— WHAT YOU NEED TO DO —
Search the data for the string "closest" and copy each line in which it appears.

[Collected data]
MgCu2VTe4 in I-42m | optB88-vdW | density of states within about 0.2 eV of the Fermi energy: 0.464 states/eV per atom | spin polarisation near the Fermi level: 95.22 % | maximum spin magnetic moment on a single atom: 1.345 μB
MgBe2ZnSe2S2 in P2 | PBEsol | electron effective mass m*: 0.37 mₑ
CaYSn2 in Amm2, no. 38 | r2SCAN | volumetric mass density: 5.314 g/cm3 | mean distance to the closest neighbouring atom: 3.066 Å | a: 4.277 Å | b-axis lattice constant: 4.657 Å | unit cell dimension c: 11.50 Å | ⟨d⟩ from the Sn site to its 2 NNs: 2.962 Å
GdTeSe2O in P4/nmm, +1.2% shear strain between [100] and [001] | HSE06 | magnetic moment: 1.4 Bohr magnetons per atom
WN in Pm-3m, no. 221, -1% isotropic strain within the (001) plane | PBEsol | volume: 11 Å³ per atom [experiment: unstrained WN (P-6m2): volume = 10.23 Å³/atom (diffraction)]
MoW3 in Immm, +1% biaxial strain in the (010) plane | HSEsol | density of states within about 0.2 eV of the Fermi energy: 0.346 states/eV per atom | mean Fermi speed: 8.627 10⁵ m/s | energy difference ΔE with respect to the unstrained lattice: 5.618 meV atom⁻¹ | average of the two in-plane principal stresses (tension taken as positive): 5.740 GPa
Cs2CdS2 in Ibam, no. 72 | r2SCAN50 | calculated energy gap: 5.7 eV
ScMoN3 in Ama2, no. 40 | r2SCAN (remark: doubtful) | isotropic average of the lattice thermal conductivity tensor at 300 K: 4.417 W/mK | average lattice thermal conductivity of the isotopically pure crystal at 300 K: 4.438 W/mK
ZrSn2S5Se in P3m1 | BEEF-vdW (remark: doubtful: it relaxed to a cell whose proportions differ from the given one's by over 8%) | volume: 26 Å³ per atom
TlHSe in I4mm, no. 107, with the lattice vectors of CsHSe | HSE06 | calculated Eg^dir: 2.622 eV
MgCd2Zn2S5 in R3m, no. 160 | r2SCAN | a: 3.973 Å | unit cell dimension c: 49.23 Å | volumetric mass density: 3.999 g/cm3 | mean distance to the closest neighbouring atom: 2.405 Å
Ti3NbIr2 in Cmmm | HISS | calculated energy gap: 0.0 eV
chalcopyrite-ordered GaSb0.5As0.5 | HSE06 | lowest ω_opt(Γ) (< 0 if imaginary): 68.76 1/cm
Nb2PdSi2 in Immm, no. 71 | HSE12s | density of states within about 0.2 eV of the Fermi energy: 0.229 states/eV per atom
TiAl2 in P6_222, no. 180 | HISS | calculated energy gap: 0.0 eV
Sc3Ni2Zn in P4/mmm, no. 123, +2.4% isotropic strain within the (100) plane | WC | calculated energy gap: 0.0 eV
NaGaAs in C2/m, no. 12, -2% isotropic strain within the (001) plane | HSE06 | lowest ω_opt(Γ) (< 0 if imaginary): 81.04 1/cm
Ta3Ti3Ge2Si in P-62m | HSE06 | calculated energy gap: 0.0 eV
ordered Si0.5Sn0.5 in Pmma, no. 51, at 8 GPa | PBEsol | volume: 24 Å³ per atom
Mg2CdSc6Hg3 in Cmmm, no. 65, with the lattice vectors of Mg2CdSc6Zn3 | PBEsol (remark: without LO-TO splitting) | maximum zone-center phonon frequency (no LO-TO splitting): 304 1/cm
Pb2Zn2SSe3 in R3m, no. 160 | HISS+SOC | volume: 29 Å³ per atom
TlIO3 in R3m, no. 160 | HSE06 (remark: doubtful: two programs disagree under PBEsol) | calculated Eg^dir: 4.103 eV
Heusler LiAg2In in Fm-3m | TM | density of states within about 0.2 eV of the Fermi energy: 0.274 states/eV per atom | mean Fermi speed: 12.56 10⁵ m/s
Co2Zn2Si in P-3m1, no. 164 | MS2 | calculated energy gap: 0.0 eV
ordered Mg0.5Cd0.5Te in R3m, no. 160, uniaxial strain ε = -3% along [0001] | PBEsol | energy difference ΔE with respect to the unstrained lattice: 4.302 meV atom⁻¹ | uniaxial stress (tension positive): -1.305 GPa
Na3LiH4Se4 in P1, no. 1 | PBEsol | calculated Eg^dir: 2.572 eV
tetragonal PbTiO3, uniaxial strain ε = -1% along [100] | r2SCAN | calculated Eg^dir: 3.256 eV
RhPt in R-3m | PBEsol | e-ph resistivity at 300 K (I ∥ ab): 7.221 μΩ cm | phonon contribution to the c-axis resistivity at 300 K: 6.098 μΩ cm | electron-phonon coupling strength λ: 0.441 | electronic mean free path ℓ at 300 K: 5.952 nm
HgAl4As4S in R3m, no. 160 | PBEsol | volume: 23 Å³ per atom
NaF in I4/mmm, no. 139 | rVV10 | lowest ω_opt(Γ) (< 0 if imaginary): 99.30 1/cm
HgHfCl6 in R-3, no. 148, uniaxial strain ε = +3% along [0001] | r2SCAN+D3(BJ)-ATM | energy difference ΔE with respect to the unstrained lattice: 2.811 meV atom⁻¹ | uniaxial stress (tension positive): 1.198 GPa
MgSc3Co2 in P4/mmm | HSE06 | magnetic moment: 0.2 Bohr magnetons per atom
* * *
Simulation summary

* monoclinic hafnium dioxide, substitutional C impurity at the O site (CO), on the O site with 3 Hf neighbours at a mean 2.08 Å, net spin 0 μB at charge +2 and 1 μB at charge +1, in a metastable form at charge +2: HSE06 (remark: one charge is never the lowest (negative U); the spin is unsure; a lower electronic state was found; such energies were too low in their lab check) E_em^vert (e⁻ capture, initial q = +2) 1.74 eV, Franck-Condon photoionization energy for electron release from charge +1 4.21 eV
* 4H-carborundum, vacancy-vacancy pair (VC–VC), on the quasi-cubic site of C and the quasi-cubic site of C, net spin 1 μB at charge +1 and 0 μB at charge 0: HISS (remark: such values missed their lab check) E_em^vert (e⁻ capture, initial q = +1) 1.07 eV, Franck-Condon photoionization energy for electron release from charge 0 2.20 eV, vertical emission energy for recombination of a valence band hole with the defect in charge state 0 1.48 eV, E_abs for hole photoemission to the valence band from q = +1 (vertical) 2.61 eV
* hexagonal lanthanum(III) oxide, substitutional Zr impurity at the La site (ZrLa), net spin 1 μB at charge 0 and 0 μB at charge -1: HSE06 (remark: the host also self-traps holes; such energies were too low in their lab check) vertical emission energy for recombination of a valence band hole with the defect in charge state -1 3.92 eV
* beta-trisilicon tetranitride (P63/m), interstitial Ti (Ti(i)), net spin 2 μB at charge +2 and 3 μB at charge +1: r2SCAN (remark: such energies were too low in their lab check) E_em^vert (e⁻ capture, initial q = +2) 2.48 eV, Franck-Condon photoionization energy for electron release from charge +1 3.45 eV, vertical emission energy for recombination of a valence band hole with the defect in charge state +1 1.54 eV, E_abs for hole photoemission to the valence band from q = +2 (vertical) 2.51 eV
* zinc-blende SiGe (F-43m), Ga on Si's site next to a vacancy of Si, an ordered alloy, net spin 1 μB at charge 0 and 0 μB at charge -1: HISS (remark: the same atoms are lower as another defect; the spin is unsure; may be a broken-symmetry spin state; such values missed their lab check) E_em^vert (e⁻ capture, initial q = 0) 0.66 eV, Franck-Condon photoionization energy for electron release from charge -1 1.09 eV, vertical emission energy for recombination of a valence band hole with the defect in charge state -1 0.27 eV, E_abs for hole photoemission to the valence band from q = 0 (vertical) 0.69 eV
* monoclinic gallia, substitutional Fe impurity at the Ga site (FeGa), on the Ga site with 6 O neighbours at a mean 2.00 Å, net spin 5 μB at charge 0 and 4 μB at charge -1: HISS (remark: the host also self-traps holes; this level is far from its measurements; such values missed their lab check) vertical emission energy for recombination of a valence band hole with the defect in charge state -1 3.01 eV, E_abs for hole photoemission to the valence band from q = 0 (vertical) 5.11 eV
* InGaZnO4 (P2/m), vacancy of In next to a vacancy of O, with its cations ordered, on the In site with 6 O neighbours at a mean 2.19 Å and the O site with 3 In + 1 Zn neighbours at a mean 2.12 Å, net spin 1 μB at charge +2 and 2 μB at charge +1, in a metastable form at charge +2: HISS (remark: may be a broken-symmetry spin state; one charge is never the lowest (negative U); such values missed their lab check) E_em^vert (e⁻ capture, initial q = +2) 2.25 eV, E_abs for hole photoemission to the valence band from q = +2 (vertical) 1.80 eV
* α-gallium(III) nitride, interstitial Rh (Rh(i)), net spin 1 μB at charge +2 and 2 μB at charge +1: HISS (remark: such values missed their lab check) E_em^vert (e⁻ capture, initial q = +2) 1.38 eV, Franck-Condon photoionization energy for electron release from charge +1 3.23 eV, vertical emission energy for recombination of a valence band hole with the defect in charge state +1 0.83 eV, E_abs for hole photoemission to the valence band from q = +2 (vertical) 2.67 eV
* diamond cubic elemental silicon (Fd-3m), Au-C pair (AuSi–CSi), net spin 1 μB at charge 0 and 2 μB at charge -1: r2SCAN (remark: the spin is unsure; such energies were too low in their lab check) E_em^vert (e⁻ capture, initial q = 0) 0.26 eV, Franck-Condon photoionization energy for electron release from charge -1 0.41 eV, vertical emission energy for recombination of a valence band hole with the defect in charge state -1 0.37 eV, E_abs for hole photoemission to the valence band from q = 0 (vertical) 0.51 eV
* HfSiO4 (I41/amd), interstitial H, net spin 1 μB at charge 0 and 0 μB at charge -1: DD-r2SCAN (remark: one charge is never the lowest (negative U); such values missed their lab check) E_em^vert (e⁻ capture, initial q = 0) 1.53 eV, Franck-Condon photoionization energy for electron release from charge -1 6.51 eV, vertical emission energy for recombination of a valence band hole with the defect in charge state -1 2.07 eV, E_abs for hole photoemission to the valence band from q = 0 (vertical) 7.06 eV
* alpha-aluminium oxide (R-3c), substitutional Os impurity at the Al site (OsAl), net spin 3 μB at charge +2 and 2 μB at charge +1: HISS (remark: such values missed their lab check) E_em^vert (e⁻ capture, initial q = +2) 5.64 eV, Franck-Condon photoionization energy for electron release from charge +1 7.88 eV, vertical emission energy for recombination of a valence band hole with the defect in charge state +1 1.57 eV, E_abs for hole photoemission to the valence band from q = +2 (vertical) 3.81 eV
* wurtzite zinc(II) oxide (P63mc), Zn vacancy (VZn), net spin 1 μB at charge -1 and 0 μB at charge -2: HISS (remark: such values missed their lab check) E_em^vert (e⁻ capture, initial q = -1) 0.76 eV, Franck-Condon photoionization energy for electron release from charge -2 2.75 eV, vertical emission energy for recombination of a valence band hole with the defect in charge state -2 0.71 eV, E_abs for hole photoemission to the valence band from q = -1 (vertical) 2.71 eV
--
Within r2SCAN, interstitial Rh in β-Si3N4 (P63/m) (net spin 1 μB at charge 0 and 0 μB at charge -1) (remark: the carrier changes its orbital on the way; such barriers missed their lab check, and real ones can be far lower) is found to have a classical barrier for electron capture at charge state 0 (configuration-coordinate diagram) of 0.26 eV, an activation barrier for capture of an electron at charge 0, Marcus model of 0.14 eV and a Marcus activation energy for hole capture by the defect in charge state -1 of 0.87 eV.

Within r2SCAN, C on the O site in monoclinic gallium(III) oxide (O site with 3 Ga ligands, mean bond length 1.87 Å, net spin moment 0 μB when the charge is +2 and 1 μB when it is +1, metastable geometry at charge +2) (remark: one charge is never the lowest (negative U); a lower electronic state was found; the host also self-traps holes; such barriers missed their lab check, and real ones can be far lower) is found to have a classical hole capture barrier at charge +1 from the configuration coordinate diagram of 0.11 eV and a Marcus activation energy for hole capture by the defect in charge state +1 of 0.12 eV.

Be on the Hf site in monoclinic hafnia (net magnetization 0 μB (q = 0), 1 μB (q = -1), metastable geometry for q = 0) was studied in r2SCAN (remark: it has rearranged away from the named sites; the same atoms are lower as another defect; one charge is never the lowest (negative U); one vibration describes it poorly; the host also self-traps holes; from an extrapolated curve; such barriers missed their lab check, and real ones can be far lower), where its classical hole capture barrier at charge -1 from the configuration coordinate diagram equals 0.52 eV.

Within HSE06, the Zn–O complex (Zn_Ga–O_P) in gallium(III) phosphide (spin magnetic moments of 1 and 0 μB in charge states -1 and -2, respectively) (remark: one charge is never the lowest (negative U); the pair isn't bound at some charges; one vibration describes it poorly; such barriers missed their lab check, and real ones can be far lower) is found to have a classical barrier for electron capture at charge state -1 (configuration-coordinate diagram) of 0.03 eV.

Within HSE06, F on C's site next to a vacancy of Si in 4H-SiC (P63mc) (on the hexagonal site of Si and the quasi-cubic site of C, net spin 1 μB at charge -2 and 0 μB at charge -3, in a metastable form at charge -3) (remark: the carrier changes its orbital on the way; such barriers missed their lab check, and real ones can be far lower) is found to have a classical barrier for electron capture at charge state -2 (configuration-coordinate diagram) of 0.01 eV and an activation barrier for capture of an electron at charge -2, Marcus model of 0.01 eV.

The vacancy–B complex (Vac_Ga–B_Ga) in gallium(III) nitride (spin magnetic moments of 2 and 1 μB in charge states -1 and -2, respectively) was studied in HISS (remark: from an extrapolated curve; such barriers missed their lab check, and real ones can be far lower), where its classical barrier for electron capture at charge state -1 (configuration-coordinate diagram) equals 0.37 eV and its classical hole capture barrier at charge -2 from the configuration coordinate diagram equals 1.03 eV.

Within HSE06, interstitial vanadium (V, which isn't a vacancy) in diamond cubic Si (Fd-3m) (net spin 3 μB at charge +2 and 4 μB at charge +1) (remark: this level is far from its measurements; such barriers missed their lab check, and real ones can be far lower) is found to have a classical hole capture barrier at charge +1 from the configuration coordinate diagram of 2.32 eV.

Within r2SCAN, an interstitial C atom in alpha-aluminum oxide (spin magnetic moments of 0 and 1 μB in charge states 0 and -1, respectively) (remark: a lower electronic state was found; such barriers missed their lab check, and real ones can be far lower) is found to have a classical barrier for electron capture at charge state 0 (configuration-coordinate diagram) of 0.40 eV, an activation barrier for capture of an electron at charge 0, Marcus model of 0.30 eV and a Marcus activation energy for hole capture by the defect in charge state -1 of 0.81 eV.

— REPLY TO THE TASK —
CaYSn2 in Amm2, no. 38 | r2SCAN | volumetric mass density: 5.314 g/cm3 | mean distance to the closest neighbouring atom: 3.066 Å | a: 4.277 Å | b-axis lattice constant: 4.657 Å | unit cell dimension c: 11.50 Å | ⟨d⟩ from the Sn site to its 2 NNs: 2.962 Å
MgCd2Zn2S5 in R3m, no. 160 | r2SCAN | a: 3.973 Å | unit cell dimension c: 49.23 Å | volumetric mass density: 3.999 g/cm3 | mean distance to the closest neighbouring atom: 2.405 Å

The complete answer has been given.